Bond behavior between basalt fiber-reinforced polymer bars and concrete under cyclic loading

•Bond behavior between BFRP bars and concrete under cyclic loading was investigated.•A model for bond strength was proposed considering number of cycles.•A model for slip corresponding to bond strength was proposed.•A model for hysteretic curve area was proposed considering number of cycles. Concrete structures reinforced with fiber-reinforced polymer (FRP) bars are frequently subjected to cyclic loadings. The bond behavior between FRP bars and concrete under cyclic loading is important in evaluating the seismic and fatigue performance of concrete structures reinforced with FRP bars. Although the bond stress-slip relationship between basalt FRP (BFRP) bars and concrete under static loading has been investigated, investigations on the bond behavior between BFRP bars and concrete under cyclic loading remain lacking. The present study presented experimental investigations on the bond behavior between BFRP bars and concrete under cyclic loading using a pull-out test.
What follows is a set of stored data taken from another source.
Calculated properties

We ran r2SCAN on La4BiO4(SO4)(OH)S2 [Pc] and found that its density is 5.73 g/cm³, its energy above competing phases is 32 meV/atom and its cohesive energy is 5.65 eV/atom.
When RbKPdP2 [Cmcm] is calculated with r2SCAN+rVV10, the density is 3.68 g/cm³, the energy above competing phases is -15 meV/atom and the cohesive energy is 3.30 eV/atom.
We ran HSE06 on TaCN3 [R-3c] and found that its volume is 9.6 Å³/atom.
When As4OS4 [C2/c] is calculated with r2SCAN+rVV10, the formation energy is -0.25 eV/atom.
When NdPt2Ge2 [I4/mmm] is calculated with r2SCAN+rVV10, the spin polarisation of the current, negative for the minority spin is 0.0 %, the root-mean-square Fermi velocity is 6.07 10⁵ m/s, the lowest plasma frequency of any direction is 4.73 eV, the resistivity times mean free path is 11.9 10⁻¹⁶ Ω m², the resistivity times mean free path, along the best axis is 9.4 10⁻¹⁶ Ω m² and the resistivity times mean free path, along the worst axis is 13.7 10⁻¹⁶ Ω m².
We ran Boltzmann equation in PET-MAD, on a structure that the potential relaxed and DFT didn't on dipotassium sulfide (K2S) [Pnma] (temperature: 300) and found that its share of the lattice thermal conductivity that is tunnelling between modes at 300 K by the Boltzmann equation in a learned potential is 31 %, its share of the heat-carrying phonons' scattering that is by four-phonon collisions at 300 K by the Boltzmann equation in a learned potential is 17 % and its free path beyond which half of the heat is carried at 300 K by the Boltzmann equation in a learned potential is 3.3 nm.
We ran HSE06 on KH4ClF4 [I-42m] and found that its theoretical band gap is 7.52 eV.
When AgSnBSe4 [I-4] is calculated with r2SCAN+rVV10, the lowest optical vibration at Γ is 47 cm⁻¹ and the highest vibration at Γ, with the longitudinal shift is 592 cm⁻¹.
When ZnInGaO4 [R3m] is calculated with r2SCAN, the electronic permittivity is 4.06. Experiment gives ZnInGaO4 (phase not stated) an electronic permittivity of 3.6.
When barium monoselenide (BaSe) [Cmcm] is calculated with HSE06, the theoretical least direct gap is 2.57 eV. When BaSe (phase not stated) is measured, the smallest direct gap is 3.66 eV (2 K, at X).
When Y3NiPt [R3] is calculated with r2SCAN, from the Fermi surface, the mean plasma frequency is 1.64 eV.
When CrB-type SrSi [Cmcm] is calculated with r2SCAN, from the Fermi surface, the mean plasma frequency is 2.27 eV.
When KGa5Sn8O16 [I-4] is calculated with r2SCAN with independent particles and HSE06's gap, at long wavelengths, the long-wave birefringence by independent particles is 0.011 and the long-wave refractive index by independent particles is 1.89.
We ran r2SCAN on Na2CaZrF8 [I-4] and found that its density is 3.51 g/cm³, its energy above competing phases is 21 meV/atom and its cohesive energy is 5.19 eV/atom.
When ZnAlSbSe [Cc] is calculated with r2SCAN, the mean electron effective mass is 0.12 m_e.
When Li2MgH4 [Fd-3m] is calculated with r2SCAN, the formation energy is -0.34 eV/atom.
When Li5P [P6/mmm] is calculated with r2SCAN, the highest vibration at Γ, without the longitudinal shift is 485 cm⁻¹ and the lowest optical vibration is -73 cm⁻¹.
We ran r2SCAN+rVV10 on Sr2Ag2I [R-3m] and found that its density is 5.22 g/cm³, its energy above competing phases is 12 meV/atom, its cohesive energy is 3.09 eV/atom and its states at Fermi level is 0.54 per eV per atom.
When Ca2VN3 [C2/c] is calculated with r2SCAN+rVV10, the net magnetic moment is 0.00 μB/atom.
When KCdAs [P4/nmm] is calculated with r2SCAN, the electronic permittivity by r2SCAN is 8.47.
We ran r2SCAN on LaTh2NiSi [Amm2] and found that its formation energy is -0.45 eV/atom.
We ran r2SCAN on YScAl2C2O2 [R-3m] and found that its density is 4.07 g/cm³, its energy above competing phases is 76 meV/atom and its cohesive energy is 6.36 eV/atom.
When Sr2ZrGeO6 [I4/m] is calculated with r2SCAN, the electronic permittivity is 4.10, the lowest optical vibration at Γ is -16 cm⁻¹ and the highest vibration at Γ, with the longitudinal shift is 826 cm⁻¹.
We ran PBEsol on PbIn2Zr2O4 [P-3m1] and found that its density is 6.07 g/cm³ and its states at Fermi level is 0.24 per eV per atom.
We ran isotropic Eliashberg theory in PBEsol on Ti2CP [P6_3/mmc] and found that its superconducting temperature by isotropic Eliashberg theory is 8.1 K.
We ran r2SCAN+rVV10 on ThCr2Si2-type BaNi2As2 and found that its formation energy is -0.76 eV/atom.
We ran Boltzmann equation in r2SCAN+rVV10 on Hg3Se2Br2 [I2_13] (temperature: 300) and found that its mean lattice thermal conductivity at 300 K by the Boltzmann equation in r2SCAN is 0.47 W/(m K).
When MgBe2Cl6 [C2/c] is calculated with r2SCAN, the electronic permittivity is 2.91.
When lutetium oxysulphide (Lu2O2S) [P-3m1] is calculated with rev-vdW-DF2, the volume is 15.4 Å³/atom.
We ran r2SCAN on K2BaSnTe4 [I-42m] and found that its volume is 38.2 Å³/atom.
When Sr2Ca2SnS5 [C2] is calculated with r2SCAN, the volume is 25.5 Å³/atom.
We ran r2SCAN on lanthanum oxytelluride (La2O2Te) [I4/mmm] and found that its density-of-states mass of the electrons is 4.04 mₑ, its electron mass in the lightest direction is 1.51 mₑ, its electron mass in the heaviest direction is 3.12 mₑ, its electrons' distance to the next band at their edge is 0.11 eV, its density-of-states mass of the holes is 3.34 mₑ and its hole mass in the lightest direction is 0.42 mₑ.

Computed values

compound & symmetry & system & observed & functional & remark & result \\
\hline
Cu3Au3In2 & Pmmm & - & - & DFT (PBEsol) & - & cell volume per atom 16 Å3/atom \\
Li2AuSn2 & I41/amd & - & - & r2SCAN meta-GGA & - & ΔH$_f$ -0.5 eV/atom \\
Au$_5$Pd$_4$ & I4/mmm & - & - & MS0 & - & theoretical electronic band gap 0.0 eV \\
Ni6BSn2 & Fm-3m & (111) surface, 17.4 Å film & - & PBEsol+DMFT & - & maximum long-time d-shell magnetic moment in the paramagnetic phase 0.089 Bohr magnetons; maximum short-time (τ = 0) d-shell moment 1.010 Bohr magnetons; quasiparticle mass enhancement factor m*/m$_b$ 1.348 \\
GaFe$_8$Sc$_3$ & Cm & Co substituting for Fe (Co$_\text{Fe}$) (site 1 of 4), substituted fraction x = 1/24 & - & HSE06 hybrid DFT & - & D(E) averaged from about 0.4 eV below to about 0.4 eV above E$_F$ 0.431 states/eV per atom; near-E$_F$ spin polarization -33.03 %; total magnetization of the cell 53.81 Bohr magnetons; maximum atom-resolved spin moment 2.981 Bohr magnetons \\
GaPdLa & P$\bar{6}$m2 & neutral La vacancy (V$_\text{La}$), 36-atom cell, chemical potentials of the pure elements & - & HSE06 hybrid DFT & doubtful: it includes the strain energy of another functional's geometry & ΔE$_f$ 4.0 eV \\
HfTi3O8 & Cm & neutral Ti vacancy (site 2 of 3), 36-atom cell, from the pure elements & - & DFT (PBEsol) & - & ΔE$_f$ 15.9 eV \\
Cd$_6$K$_3$Rb$_3$As$_5$P & P31m & - & - & r2SCAN meta-GGA & - & ΔE$_{mix}$ vs. P$\bar{3}$m1 RbKCd$_2$P$_2$ and P$\bar{3}$m1 RbKCd$_2$As$_2$ 0.769 meV per atom \\
Al$_2$NiO$_4$ & I4$_1$/amd & vanadium substituting for Al, substituted fraction x = 1/8 & - & DFT-LDA & doubtful & D(E) averaged from about 0.4 eV below to about 0.4 eV above E$_F$ 0.503 states/eV per atom; near-E$_F$ spin polarization -99.63 %; total magnetization of the cell 6 Bohr magnetons; maximum atom-resolved spin moment 1.494 Bohr magnetons \\
Mo$_3$TaSe$_6$Te$_2$ & P1 & neutral Mo vacancy (V$_\text{Mo}$) (site 3 of 3), 24-atom cell, chemical potentials of the pure elements & - & SG4 & doubtful: it includes the strain energy of another functional's geometry & ΔE$_f$ 4.3 eV \\
Cu$_2$MgBa & R$\bar{3}$m & Pb substituting for Mg (Pb$_\text{Mg}$), substituted fraction x = 1/8 & - & DFT (PBEsol) & - & substitutional energy -0.2 eV \\
RbKHgTe & F-43m & Sr substituting for K, 1 in 8 & - & HSE06 hybrid DFT & - & theoretical width of the largest electronic gap close to E$_F$ 2.023 eV; maximum atom-resolved spin moment 0.075 Bohr magnetons \\
La$_2$MgN$_2$ & I4/mmm & (101) surface, d$_{slab}$ = 10.8 Å & - & DFT (PBEsol) & - & D(E) averaged from about 0.2 eV below to about 0.2 eV above E$_F$ 0.510 states/eV per atom \\
TaInO$_4$ & Cmmm & neutral O vacancy (V$_\text{O}$) (next to 1 In and 2 Ta), 24-atom cell, chemical potentials of the pure elements & - & DFT (PBEsol) & - & ΔE$_f$ 4.5 eV \\
SnS & P4/m & Te substituting for S (Te$_\text{S}$) (site 1 of 2), substituted fraction x = 1/16 & undoped SnS (orthorhombic, Pnma): band gap 1.07 eV (ceramic) & HSE06 hybrid DFT & - & theoretical width of the largest electronic gap close to E$_F$ 0.891 eV; theoretical HOMO-LUMO gap 0.891 eV \\
W$_3$GeSi$_5$ & I4mm & (110) surface, d$_{slab}$ = 4.6 Å & - & optB88-vdW & doubtful: it includes the strain energy of another functional's geometry & surface formation energy 2.1 J m⁻² \\
Ca$_2$SrO$_3$ & P$\bar{3}$m1 & - & - & r2SCAN meta-GGA & - & cell volume per atom 15 Å3/atom \\
Be$_2$CaP$_2$ & P$\bar{3}$m1 & - & - & DFT (PBEsol) & - & ΔH$_f$ -0.8 eV/atom \\
YInAl6N8 & Pm & neutral N vacancy (site 2 of 8), 32-atom cell, from the pure elements & - & HSE06 hybrid DFT & doubtful: it includes the strain energy of another functional's geometry & ΔE$_f$ 5.6 eV \\
AlIn$_3$As$_2$Sb$_2$ & P3m1 & - & - & PET-MAD-S 1.6 (machine-learned potential) & - & modulus of rigidity (Hill average) 24.34 GPa; polycrystalline Young's modulus (Hill) 63.06 GPa; elastic stiffness coefficient c$_{11}$ 82.68 GPa; elastic stiffness coefficient c$_{12}$ 36.20 GPa; elastic stiffness coefficient c$_{13}$ 29.71 GPa; elastic stiffness coefficient c$_{33}$ 107.0 GPa \\
Sc2CoGa & Fm-3m & (110) surface, 9.0 Å film & - & DFT (PBEsol) & not the ground state & surface formation energy 1.3 J m⁻² \\
Y5SiSe4 & I4/m & neutral Se interstitial, 30-atom cell, from the pure elements & - & MS-B86bl & doubtful: it includes the strain energy of another functional's geometry & ΔE$_f$ 2.0 eV \\
Pb$_2$AcNaSe$_2$S$_2$ & Imm2 & - & - & SevenNet-l3i5 (machine-learned potential) & - & cell volume per atom 29 Å3/atom \\
Ir$_4$ScY$_3$ & P4/mmm & neutral Sc vacancy (V$_\text{Sc}$), 32-atom cell, chemical potentials of the pure elements & - & DFT (PBEsol) & doubtful & ΔE$_f$ 4.8 eV \\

Test results showed that: (1) the bond stress-slip relationship between BFRP bars and concrete revealed the behavior at different phases: the elastic phase, the cracking propagation phase, the cracking closure phase, and the friction phase; (2) the bond strength between BFRP bars and concrete under cyclic loading decreased with the increase of number of cycles; (3) the slip corresponding to bond strength between BFRP bars and concrete under cyclic loading increased with the increase of number of cycles; (4) the hysteretic curve area between BFRP bars and concrete under cyclic loading decreased with the increase of number of cycles; (5) several prediction models for bond strength, slip corresponding to bond strength and hysteretic curve area between BFRP bars and concrete under cyclic loading were proposed considering number of cycles; (6) the residual bond strength between BFRP bars and concrete decreased while the slip corresponding to residual bond strength increased after cyclic loading.